I don't pretend to have all the answers, but what I've decided works for me personally is supporting a handful of hyper-focused charities that run very lean in terms of western staff and employ local skilled labour.
One example is the Canadian charity One4Another which performs surgeries to reverse some common birth defects in kids and babies in Uganda. They're not trying to feed the world, they're not interfering with the local economy; in fact they're employing doctors and nurses to perform a one-time intervention that changes the life of thousands of kids a year in the catchment area of their facility.
Obviously there are things that a group like this can't do but a massive NGO can, and that's great too, but for what I have to give, I feel very good about the impact per dollar of this.
OP is talking about corrupt officials, not charity workers, so how does "running lean" evade or obviate corruption?
Edit: my point is just that bribery and blackmail aren't the same as Global Northerners treating charities as synecures.
Yes, fair, maybe it doesn't.
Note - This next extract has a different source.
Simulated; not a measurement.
{"formula": "La8CoNi2Ru", "space_group": "P2/m", "property": "Bader charges", "method": {"name": "r²SCAN, with Bader's analysis of the density", "program": "our DFT code", "known_error": "In our tests on over 100 crystals, our DFT code's and VASP's mean charges of an element differed by 0.01 e in the median, and by about 0.3 e at most, in perchlorates, where our DFT code's match a calculation with all the electrons."}, "notes": ["Sites are numbered by element in the order of the structure's list, and are given only where an element's atoms differ by 0.05 e or more.", "A Bader charge is not an oxidation state: in a salt it's usually smaller, and in an alloy it also counts how the atoms share the space.", "Our own script averages the atoms' charges, and gives any maximum of the density on a bond between two like atoms of a non-metal or metalloid to those atoms.", "Electrons between the atoms, as in an electride, count as an atom's unless the density has a maximum there.", "The remaining notes are on the crystal's structure and ground state.", "r²SCAN puts the magnetic metals Cr, Fe and Co too low in energy beside many of their compounds, so one that has been made can seem unstable, most of all where that element is among its competing phases."], "values": {"mean_charges_e": {"La": 0.91, "Co": -1.76, "Ni": -1.74, "Ru": -2.05}, "charges_of_unlike_sites_e": {"La1": 0.88, "La2": 0.94, "La3": 0.91}, "mean_basin_volumes_Å3": {"La": 30.7, "Co": 27.9, "Ni": 30.6, "Ru": 34.7}}, "structure": {"cell": {"a": 6.439, "b": 8.438, "c": 6.804, "beta": 92.66}, "sites": [["La", "2m", 0.3709, 0, 0.2607], ["La", "2n", 0.3737, 0.5, 0.2603], ["La", "4o", 0.1365, 0.2439, 0.7785], ["Co", "1a", 0, 0, 0], ["Ni", "2l", 0.5, 0.2495, 0.5], ["Ru", "1b", 0, 0.5, 0]], "relaxed_in": "r²SCAN", "starting_structure": "a calculated one from the Alexandria database"}, "ground_state": {"method": "r²SCAN", "program": "our DFT code", "energy_above_hull_meV_per_atom": 69, "magnetic_order": "none"}, "run_times": {"this_property": ["Our DFT code, r²SCAN single point with Bader charges (12 atoms, 240 k-points): 37 s on 16 vCPUs (Intel Xeon)."]}}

But I think several factors do work in favour of the smaller organization in terms of it being a smaller target, having the operation based more on local relationships and trust networks, and being accountable for an overall smaller budget— it's harder to ignore 10k in bribes of if it's only half a million or so per year coming in from the west.
Anyway as I say it's not everything but I thought it seemed relevant to the GP post talking about NGOs and charity efficiency.